Continued Likud Beytenu unity to be reviewed soon

“In November, after the municipal elections, we will need to convene and decide on our partnership with the Likud,” Liberman says.

Avigdor Liberman 370 (photo credit: reuters)
Avigdor Liberman 370
(photo credit: reuters)
The agreement that Prime Minister Binyamin Netanyahu made last October for his Likud to work together with MK Avigdor Liberman’s Yisrael Beytenu could come to an end after only a year, Liberman indicated Sunday night at a pre-Rosh Hashana toast for activists in his party.
The deal helped Netanyahu remain in power following the January general election. But activists in both parties were frustrated, because they believe that both Likud and Yisrael Beytenu would have won more seats on their own.
“In November, after the [October 22] municipal elections, we will need to convene and decide on our partnership with the Likud,” Liberman said.
“We cannot stall and stutter on this issue anymore, because it harms both parties.”

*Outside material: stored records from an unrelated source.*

DFT results

| Compound | Space group | Case | Theory | Surface energy σ [J/m2] |
|---|---|---|---|---|
| SrPdP | P-6m2 | (11-20) surface, 8.2 Å film | SevenNet-0 (machine-learned potential) | 0.7 |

Calculated properties

We ran r2SCAN+D3(BJ)+SOC on Cu substituting for Pd in pyrite-type PdN2 (Pa-3) (1 in 16) (remark: doubtful) and found that its substitutional energy is 0.31 eV.

We ran r2SCAN+SOC on scandium-site indium (In_{Sc}) in ScTe2 (C2/m, no. 12) (1 in 10) (remark: doubtful: it includes the strain energy of another functional's geometry) and found that its substitutional energy is 3.15 eV.

We ran LDA on oxygen-site bromine (Br_{O}) (4-fold site) in Zn3V2O8 (Cmce, no. 64) (1 in 16) (remark: doubtful: it includes the strain energy of another functional's geometry) and found that its substitutional energy is 3.78 eV.

When magnesium-site copper (Cu_{Mg}) in MgZrRuRh (P4mm, no. 99) (1 in 8) is calculated with r²SCAN, the substitutional energy is 1.26 eV.

We ran HSE06 on Pb substituting for Tl (6-fold site) in Cs2Tl3Br5 (C2/m) (1 in 9) (remark: doubtful: it includes the strain energy of another functional's geometry) and found that its substitutional energy is 1.86 eV.

When copper-site tin (Sn_{Cu}) in Cu2Al3 (P-3m1, no. 164) (1 in 12) is calculated with SCAN (remark: doubtful: it includes the strain energy of another functional's geometry), the substitutional energy is 3.13 eV.

We ran vdW-DF-cx on tin-site gallium (Ga_{Sn}) in SiSn (F-43m, no. 216) (1 in 16) (remark: doubtful: it includes the strain energy of another functional's geometry) and found that its substitutional energy is -0.07 eV.

We ran PBEsol on cobalt-site gallium (Ga_{Co}) (site 1 of 3) in FeCo3B4 (Pm, no. 6) (1 in 12) and found that its substitutional energy is 2.02 eV.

Simulation summary

We ran ensemble Monte Carlo (on r²SCAN's valleys corrected by HSE06) on chalcopyrite CuGaTe2 (space group I-42d) (bands: hse06, direction: fastest, kelvin: 300, field: 100, length: 50) and found that its average electron velocity over the first 50 nm at 100 kV/cm is 1.29 10⁷ cm/s and its electron mobility parallel to the electric field (Monte Carlo) is 4100 cm²/Vs.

{"formula": "InGaZnO₄ in the amorphous phase", "case": "O atom (bonded to 2 In, 1 Ga and 1 Zn; to 1 In, 1 Ga and 1 Zn without the defect; 3.99 Å from the defect) at an O vacancy holding one H (charge -1; as H on metal; the missing O was bonded to 1 In, 2 Ga and 1 Zn; nearest metals Ga at 2.0 Å, Zn at 2.0 Å, Ga at 2.2 Å, In at 2.4 Å and Zn at 3.3 Å)", "xc": "r²SCAN", "remark": "not checked against measurements; a learned potential made the glass; it may ionize in a larger cell; metals trap two of the electrons, and in HSE06 such forms are almost never as stable as charge +1; without the cell's charged background, about 0.2 eV higher per unit of positive charge; with the core hole its sign may differ", "initial-state contribution to the O 1s binding energy shift from the average over O atoms in the defect-free film [eV]": 0.17, "initial-state ΔBE(O 1s) vs. the same atom without the defect [eV]": 0.37}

Computed values

[DFT-PBEsol] Sn4As3P (Pm-3m), Te substituting for P, 1 in 4 (remark: doubtful: it includes the strain energy of another functional's geometry): substitution energy E_sub = -0.45 eV
[MACE-MPA-0 (machine-learned potential)] Nb2CN (R-3m), Sb substituting for Nb, 1 in 14: substitution energy E_sub = 4.99 eV
[PET-OMat-S (machine-learned potential)] ordered Si0.75Ge0.25O2 (Cmmm), Ga_Si defect (site 2 of 2), 1 out of 6: substitution energy E_sub = 4.47 eV
[PBE+D3(BJ)] ordered MoS1.5Se0.5 (R3m), Fe_Mo defect (next to 6 S), 1 out of 8: substitution energy E_sub = 2.83 eV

Simulation summary

formula	space group	system	experiment	functional	remark	result
monoclinic NbW4(40-1)	C2/m	-	-	DFT-r2SCAN	on (40−1), next to Nb and W	barrier to splitting adsorbed CO2 in r2SCAN 0.32 eV; energy of CO2's fragments side by side in r2SCAN -3.49 eV
orthorhombic Be2PN3	Cmc21	-	-	DFT-r2SCAN	-	electronic permittivity by r2SCAN 4.34
VPd6Au	Fm-3m	-	-	DFT-r2SCAN	-	shear modulus 56 GPa; Young's modulus 151 GPa
K2HgSnTe4	I-42m	-	-	DFT-HSE06	-	calculated least direct gap 1.58 eV; calculated band gap with spin-orbit coupling 1.10 eV; density 5.31 g/cm³; energy above competing phases -8 meV/atom
HfMoN	P4/nmm	(001) surface, slab: large	-	BEEF-vdW, on RPBE's structures	-	adsorption energy of H by BEEF-vdW 0.436 eV
monoclinic InRe4C14O14I3(001)	C2/c	-	-	r2SCAN+rVV10	-	surface energy 0.08 J/m2
6H-perovskite Ba3MgIr2O9	-	-	-	DFT-PBEsol	-	shear modulus 54 GPa; Young's modulus 140 GPa
cubic V2ReOs	Fm-3m	-	-	DFT-r2SCAN	-	largest atomic moment 0.40 μB; magnetisation 0.12 T; size of the spin polarisation at Fermi level 51 %; lead of parallel spins over the best other order 5 meV per magnetic atom
tetragonal Fe5Pt4(101)	I4/mmm	-	-	DFT-r2SCAN	-	work function 4.44 eV
monoclinic ScMo2O6(20-1)	P21/c	-	-	DFT-r2SCAN	-	work function 4.99 eV
MgZn2-type HfAl2(10-13)	-	-	-	DFT-r2SCAN	-	surface energy 1.85 J/m2
monoclinic Sr4Ir3O10	P21/c	-	-	DFT-r2SCAN	-	elongation of the equilibrium shape 1.07; flatness of the equilibrium shape 1.05; share of the equilibrium shape on its main form of face 22 %; mean surface energy of the equilibrium shape 0.94 J/m²; formation energy of a 5 nm particle -1.869 eV per atom; sphericity of the equilibrium shape 0.94
hexagonal Nb5S8(10-11)	P63/mmc	-	-	DFT-r2SCAN	-	surface energy 1.09 J/m2
tetragonal CaPd5Te	P4/mmm	-	-	DFT-r2SCAN	-	density 9.15 g/cm³; energy above competing phases 70 meV/atom; cohesive energy 4.03 eV/atom; states at Fermi level 0.34 per eV per atom
trigonal PdAuSn2	P-3m1	-	-	DFT-r2SCAN	-	calculated band gap 0.00 eV
chalcostibite CuSbS2	Pnma	-	formation enthalpy -126.9 kJ/mol (powder, 298 K, EMF with a Cu+ solid electrolyte)	DFT-HSE06	-	formation energy -0.31 eV/atom
triclinic Pb2Pa2O7	P1	-	-	DFT-r2SCAN	-	net magnetic moment 0.00 μB/atom
triclinic LiAg4In3	P-1	-	-	DFT-r2SCAN	-	shear modulus 27 GPa; Young's modulus 72 GPa
orthorhombic NaSn3Te4(130)	Cmmm	-	-	r2SCAN+rVV10	-	surface energy 0.40 J/m2
Pr2O2Te	I4/mmm	-	band gap 2.6 eV (powder, diffuse reflectance)	DD-r2SCANH	4f levels left out	calculated band gap 2.85 eV
MgZr(BO3)2	R-3	-	-	DFT-HSE06	-	net magnetic moment 0.00 μB/atom
α-mercury sulfide	-	sodium dopant on a mercury site	-	the study of a defect (r2SCAN+rVV10, against HSE06's band edges)	-	defect's formation energy in mid-gap, under the growth that favours it 0.33 eV
tetragonal Pd8Se	I4/mmm	-	-	DFT-r2SCAN	-	volume 15.2 Å³/atom
orthorhombic SrAg2In	Pnma	-	-	DFT-r2SCAN	-	volume 25.3 Å³/atom
MgIrO4	P21/c	-	-	DFT-PBEsol	-	net magnetic moment 0.00 μB/atom
monoclinic CdC5N4H5Cl3	P21/c	-	-	r2SCAN+U, scaled to measurement	-	energy of Mn²⁺'s emission from r2SCAN+U 1.87 eV
monoclinic Rb6AlSb3	P21/m	-	-	DFT-HSE06	-	calculated band gap 0.93 eV
tetragonal HfCuGeAs	P4/nmm	-	-	DFT-r2SCAN	-	shear modulus 75 GPa; Young's modulus 188 GPa
cubic MgSc2O4	Fd-3m	-	-	DFT-r2SCAN	-	electronic permittivity by r2SCAN 3.71
m-lithium zirconate	-	neutral vacant oxygen site	-	DFT-r2SCAN	-	change of the net moment by a vacancy 0.00 μB
cubic Lu3TlC	Pm-3m	-	-	DFT-r2SCAN	-	shear modulus 82 GPa; Young's modulus 191 GPa
orthorhombic TbNiGa4(130)	Cmcm	spin-restricted	-	DFT-r2SCAN	-	surface energy 1.21 J/m2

The decision is expected to be impacted by the verdict in Liberman’s corruption trial, which is expected in October. All indications are that both parties would reject a merger.
All the heads of Likud institutions oppose a merger with Yisrael Beytenu, which would have to pass the Likud central committee.

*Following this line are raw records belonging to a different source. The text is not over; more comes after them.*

Simulation summary

Q: What does r2SCAN give for the (112) surface of LaB2C2 in P4/mbm?
A: The surface energy is 1.70 J/m^2.

Q: What does r2SCAN give for a (211)-oriented orthorhombic La₂S₅Zr surface in Pnma?
A: The surface energy is 0.74 J/m^2.

Task: estimate the r2SCAN result for the (01-15) surface of NbV2C2 in R-3m.
Answer: surface energy 2.03 J/m^2

Task: estimate the r2SCAN result for the (100) surface of MgIn5O8 in F-43m.
Answer: surface energy 0.72 J/m^2

Q: What does r2SCAN+rVV10 give for a (0001)-oriented trigonal Ga₂STe surface in P3m1?
A: The surface energy is 0.08 J/m^2.

Task: estimate the r2SCAN result for a (10-12)-oriented hexagonal AlC₃Ta₄ surface in P6₃/mmc.
Answer: surface energy 2.44 J/m^2

Task: estimate the r2SCAN+rVV10 result for a (301)-oriented tetragonal Bi₂In₅Te surface in I4/mcm.
Answer: surface energy 0.46 J/m^2

Q: What does r2SCAN give for a (130)-oriented orthorhombic BaGaLaO₄ surface in Cmc2₁?
A: The surface energy is 0.89 J/m^2.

First-principles data

With DFT-r2SCAN, we obtain for Ca4PdAg3 (P4/mmm) a Bader partial charge averaged over Ca sites of 1.34 e, a Bader partial charge averaged over Pd sites of -1.50 e and a Bader partial charge averaged over Ag sites of -1.28 e.

With DFT-r2SCAN, we obtain for Na$_2$Mg$_3$F$_8$ (C2/m, No. 12) a Bader partial charge averaged over Na sites of 0.91 e, a Bader partial charge averaged over Mg sites of 1.79 e and a Bader partial charge averaged over F sites of -0.90 e.

Calculations on SrMgAu$_2$Ga (I-4m2, No. 119) with DFT-r2SCAN yield a Bader partial charge averaged over Sr sites of 1.44 e, a Bader partial charge averaged over Mg sites of 1.53 e, a Bader partial charge averaged over Au sites of -1.53 e and a Bader partial charge averaged over Ga sites of 0.10 e.

Calculations on TiPd$_2$Cu (I4/mmm, No. 139) with DFT-r2SCAN yield a Bader partial charge averaged over Ti sites of 1.54 e, a Bader partial charge averaged over Pd sites of -0.72 e and a Bader partial charge averaged over Cu sites of -0.11 e.

Calculations on Mg$_4$Ag$_5$ (Immm, No. 71) with DFT-r2SCAN yield a Bader partial charge averaged over Mg sites of 1.50 e and a Bader partial charge averaged over Ag sites of -1.20 e.

Calculations on Fr$_2$HCl (R-3m, No. 166) with r2SCAN+rVV10 yield a Bader partial charge averaged over Fr sites of 0.81 e, a Bader partial charge averaged over H sites of -0.76 e and a Bader partial charge averaged over Cl sites of -0.86 e.

Calculations on CaAu$_4$Ge$_2$ (C2/m, No. 12) with DFT-r2SCAN yield a Bader partial charge averaged over Ca sites of 1.49 e, a Bader partial charge averaged over Au sites of -0.48 e and a Bader partial charge averaged over Ge sites of 0.22 e.

With DFT-r2SCAN, we obtain for Y$_2$Ni$_3$GaGe$_4$ (P-4m2, No. 115) a Bader partial charge averaged over Y sites of 1.72 e, a Bader partial charge averaged over Ni sites of -0.54 e, a Bader partial charge averaged over Ga sites of 0.14 e and a Bader partial charge averaged over Ge sites of -0.49 e.

Calculations on Mg14FeVO16 (Pmmm) with r2SCAN+U yield a Bader partial charge averaged over Mg sites of 1.74 e, a Bader partial charge averaged over Fe sites of 1.39 e, a Bader partial charge averaged over V sites of 1.46 e and a Bader partial charge averaged over O sites of -1.70 e.

Calculations on TaVIr$_2$ (P4/mmm, No. 123) with DFT-r2SCAN yield a Bader partial charge averaged over Ta sites of 1.46 e, a Bader partial charge averaged over V sites of 1.15 e and a Bader partial charge averaged over Ir sites of -1.30 e.

With DFT-r2SCAN, we obtain for PbVO2(PO4) (P21/c) a Bader partial charge averaged over Pb sites of 1.59 e, a Bader partial charge averaged over V sites of 2.32 e, a Bader partial charge averaged over P sites of 3.86 e and a Bader partial charge averaged over O sites of -1.30 e.

Calculations on La2RhAg (R3m) with DFT-r2SCAN yield a Bader partial charge averaged over La sites of 1.33 e, a Bader partial charge averaged over Rh sites of -1.69 e and a Bader partial charge averaged over Ag sites of -0.98 e.

Calculations on SrDy$_2$S$_4$ (Pnma, No. 62) with DFT-r2SCAN yield a Bader partial charge averaged over Sr sites of 1.56 e, a Bader partial charge averaged over Dy sites of 1.97 e and a Bader partial charge averaged over S sites of -1.38 e.

Calculations on C18H16N6 (P21/c) with r2SCAN+rVV10 yield a Bader partial charge averaged over C sites of 0.35 e, a Bader partial charge averaged over H sites of 0.09 e and a Bader partial charge averaged over N sites of -1.29 e.

With DFT-r2SCAN, we obtain for CrNiAl$_{12}$ (Amm2, No. 38) a Bader partial charge averaged over Cr sites of -2.67 e, a Bader partial charge averaged over Ni sites of -3.72 e and a Bader partial charge averaged over Al sites of 0.53 e.

Calculations on V$_4$MoRu$_3$ (Pmmm, No. 47) with DFT-r2SCAN yield a Bader partial charge averaged over V sites of 1.01 e, a Bader partial charge averaged over Mo sites of -0.48 e and a Bader partial charge averaged over Ru sites of -1.18 e.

a supported Ag_6 cluster on a single layer of MoS2 (lowest total energy among the structures sampled, no cluster-surface reaction) was studied in r2SCAN+rVV10 (remark: this method missed its lab check), where its binding energy per atom against isolated adatoms (positive if bound) equals 1.11 eV, its energy per atom relative to the bulk metal equals 1.19 eV, its binding energy per atom against free atoms (positive if bound) equals 1.98 eV, its energy to split into adsorbed clusters of 4 and 2 atoms equals 2.22 eV and its energy to split into adsorbed clusters of 3 and 3 atoms equals 2.35 eV.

“They can join the Likud, but there won’t be a deal in which they receive a percentage of the membership in our institutions,” the head of the central committee, Deputy Defense Minister Danny Danon said Monday.
Comments by Danon at a rally last week in which he warned Netanyahu not to relinquish land in an interim agreement with the Palestinians were highlighted Monday night by Channel 2.
In a tape of Danon’s speech at a pre-Rosh Hashana toast in Kiryat Netafim in Samaria that was broadcast, he said “someone who advances such an agreement – his place is not in Likud.”
Danon said following the broadcast that his views were clear and not new and were known by Netanyahu.
“The prime minister has said he opposes interim agreements, so let’s hope we don’t get there,” Danon said.